It is rare in a long and complex game such as Test cricket that a single ball can live on as the embodiment of a player who has taken 300 Test wickets, but that is exactly what Shane Warne's wickedly spinning uberball to England's Mike Gatting at Old Trafford did in 1993.
Statistics now show that it was just one of Warne's Test victims; Gatting and all who saw will know it as the moment a wayward talent decided to announce his spectacular ability for wrist spin.
And what ability. Genius is an inappropriate word to describe sportsmen, but Warne comes as close as any to deserving it. He may not have the sheer bamboozling variety of Abdul Qadir, or the fizzing googlies of Mushtaq Ahmed, but he spins a leg-break like no other. Couple that with a dripping accuracy and a flipper that is upon you faster than a rash, and you begin to understand why few batsmen have been able to tame him for long.
Warne, now 28, joined the 300 club with 6 for 34 in the second innings of the second Test against South Africa - the milestone being reached in his 63rd Test. Although it is a feat Dennis Lillee, Malcolm Marshall and Richard Hadlee have done quicker, Warne's rate of wicket-taking could take him past Kapil Dev's world record of 434 wickets in another 30 Tests' time, or three years, should he stay free from injury.
Of the spinners, only the West Indian, Lance Gibbs, with 309 wickets, now stands ahead of him, a position Warne could conceivably overhaul in the third and final Test against South Africa, should the surface offer anything like the spin seen over the last few days at the SCG.
With his peroxide dyed hair and comment-provoking rotund figure - what the Aussie keeper Ian Healy calls a "bustling blond ball of body language" - Warne is an improbable-looking champion.
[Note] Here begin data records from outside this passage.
Estimates for ideal, clean interfaces

Formula; Method; Remark; Work of separation W_sep [J/m²]
LaZn(110) (Pm-3m) on a Fe(110) (Im-3m) substrate; surrogate r2SCAN+rVV10; -; 3.05
Bi(01-12) (R-3m) on a ScPtSb(110) (F-43m) substrate; surrogate r2SCAN+rVV10; this method failed a lab check: work of separation; 1.2
Os(0001)/Nb2O5(100); surrogate r2SCAN+rVV10; this method failed a lab check: a work of adhesion's change between two substrates; 1.54
P4/mmm NbRu(110) on R-3c CaCO3(0001); surrogate r2SCAN+rVV10; this method failed a lab check: work of separation; 1.13
Fm-3m TbTe(100) on Pnnm In4Te3(010); surrogate r2SCAN+rVV10; this method failed a lab check: work of separation; 0.48
CoAl(110)/Ta-terminated Ta2N(0001); surrogate r2SCAN+rVV10; this method has passed no lab check, and failed one on pairs that react; 5.04
Sb2Se3(100) (Pnma) on a TaON(100) (P2_1/c) substrate; surrogate r2SCAN+rVV10; -; 0.34
Mo3Ga(110) (Pm-3n) on a Cu3Sn(100) (Pmmn) substrate; surrogate r2SCAN+rVV10; -; 3.71
V3Sb(110) (Pm-3n) on a SrTiO3(110) (Pm-3m) substrate; surrogate r2SCAN+rVV10; this method failed a lab check: work of separation; 2.64
MgBr2(0001) (P-3m1) on a RbLaS2(10-14) (R-3m) substrate; surrogate r2SCAN+rVV10; -; 0.23
AuI(001) (P4_2/ncm) on a Na2Te(110) (Fm-3m) substrate; surrogate r2SCAN+rVV10; -; 0.21
TiB2(0001) (P6/mmm) on an Y2BiO2(103) (I4/mmm) substrate; surrogate r2SCAN+rVV10; -; 2.8
Pm-3m MgAg(111) on F-43m GaP(111)B; surrogate r2SCAN+rVV10; this method failed a lab check: work of separation; 1.99
MgF2(100) (P4_2/mnm) on a ZnGeP2(110) (I-42d) substrate; surrogate r2SCAN+rVV10; -; 0.27
YPt3(100) (Pm-3m) on a NbB(010) (Cmcm) substrate; surrogate r2SCAN+rVV10; -; 5.32
Mo2B(101) (I4/mcm) on an YSi2(10-10) (P6/mmm) substrate; surrogate r2SCAN+rVV10; -; 4.19
Pd(111)/TaB(111); surrogate r2SCAN+rVV10; this method has passed no lab check, and failed one on pairs that react; 4.55
NiSi(001) (Pnma) on a HfB2(0001) (P6/mmm) substrate; surrogate r2SCAN+rVV10; -; 4.55
Pd3Sn(110) (Pm-3m) on a MoO2(010) (P2_1/c) substrate; surrogate r2SCAN+rVV10; -; 1.27
Im-3m Cr(111) on Fm-3m Cu(111); surrogate r2SCAN+rVV10; -; 2.96
Bi3Se4(0001) (R-3m) on a TaNi2(112) (I4/mmm) substrate; surrogate r2SCAN+rVV10; -; 2.32
NiAs(10-11) (P6_3/mmc) on a LiGa(110) (Fd-3m) substrate; surrogate r2SCAN+rVV10; -; 1.88
Ti2InN(10-10) (P6_3/mmc) on a Ti2O(10-10) (P-3m1) substrate; surrogate r2SCAN+rVV10; -; 3.49
CuCrO2(1-102) (R-3m) on a K2O(110) (Fm-3m) substrate; surrogate r2SCAN+rVV10; -; 1.04
Cu3TaS4(100) (P-43m) on a Cu2HgGeS4(001) (I-42m) substrate; surrogate r2SCAN+rVV10; -; 0.96
Fm-3m LaTe(100) on P-6m2 MoC(10-10); surrogate r2SCAN+rVV10; -; 2.49
Nb2AlC(0001) (P6_3/mmc) on a Dy(10-10) (P6_3/mmc) substrate; surrogate r2SCAN+rVV10; -; 3.2
Ga(010)/MoB(110); surrogate r2SCAN+rVV10; this method has passed no lab check, and failed one on pairs that react; 2.52
Ta2B(001) (I4/mcm) on a CoGe(001) (C2/m) substrate; surrogate r2SCAN+rVV10; -; 4.84
Rb2PtCl6(100) (Fm-3m) on a Ba2ZrO4(001) (I4/mmm) substrate; surrogate r2SCAN+rVV10; -; 0.24
VTc(100) (Pm-3m) on a ZnAl2Se4(001) (I-4) substrate; surrogate r2SCAN+rVV10; this method failed a lab check: work of separation; 2.25
Pnma SrCaGe(100) on Pnma PbBr2(100); surrogate r2SCAN+rVV10; -; 1.08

Hailing from Melbourne, and ejected from the Australian cricket academy for bad behaviour, he began his Test career looking like he had crawled straight off a St Kilda beach - a place, incidentally, where he and his wife now live.
Like his bowling, which hints at one thing during its flight, but ends up doing quite another when it has pitched, looks proved to be deceptive. After a disastrous beginning against India in 1992, where he ended the series with 1 for 228, Warne got himself fit, trimmed his hair and, returning for another spell at the academy, met Terry Jenner.
A leg-spinner who had played nine times for Australia in the early 1970s, Jenner was trying to make a go of things as a coach. With their love for a beer and a yarn, the pair immediately hit it off and Jenner remains a close and trusted confidant.
According to Steve Waugh, Warne is just an average Aussie guy, who lives on toasted cheese sandwiches, french fries and spaghetti bolognese. He is also, by all accounts, a generous and open soul, who never forgets his old mates, a quality perhaps more cherished in Australia than elsewhere.
But whatever the man behind the extraordinary bowling feats, it is for his abilities as a leg-spinner that we must judge him. Yet the figures, extraordinary as they are, do not do his talent justice. Nor do they tell of the dramas along the way, like the operation on his spinning finger 18 months ago, that threatened to cut short his career, but which he now controls by rationing his flippers.
It is now over four years since that amazing first ball against England forewarned the world that something special was about. Happily for Australia, the world has been virtually powerless to respond and their position as unofficial Test champions owes far more to Warne than any 11-man team game should.
But then, as with Brian Lara, when he broke one batting world record after another, we are in the presence of true greatness and not some pretender to the great figures in the game's history. Anyone who gets the chance should see Warne, because he's here, today, now. We can forget the past.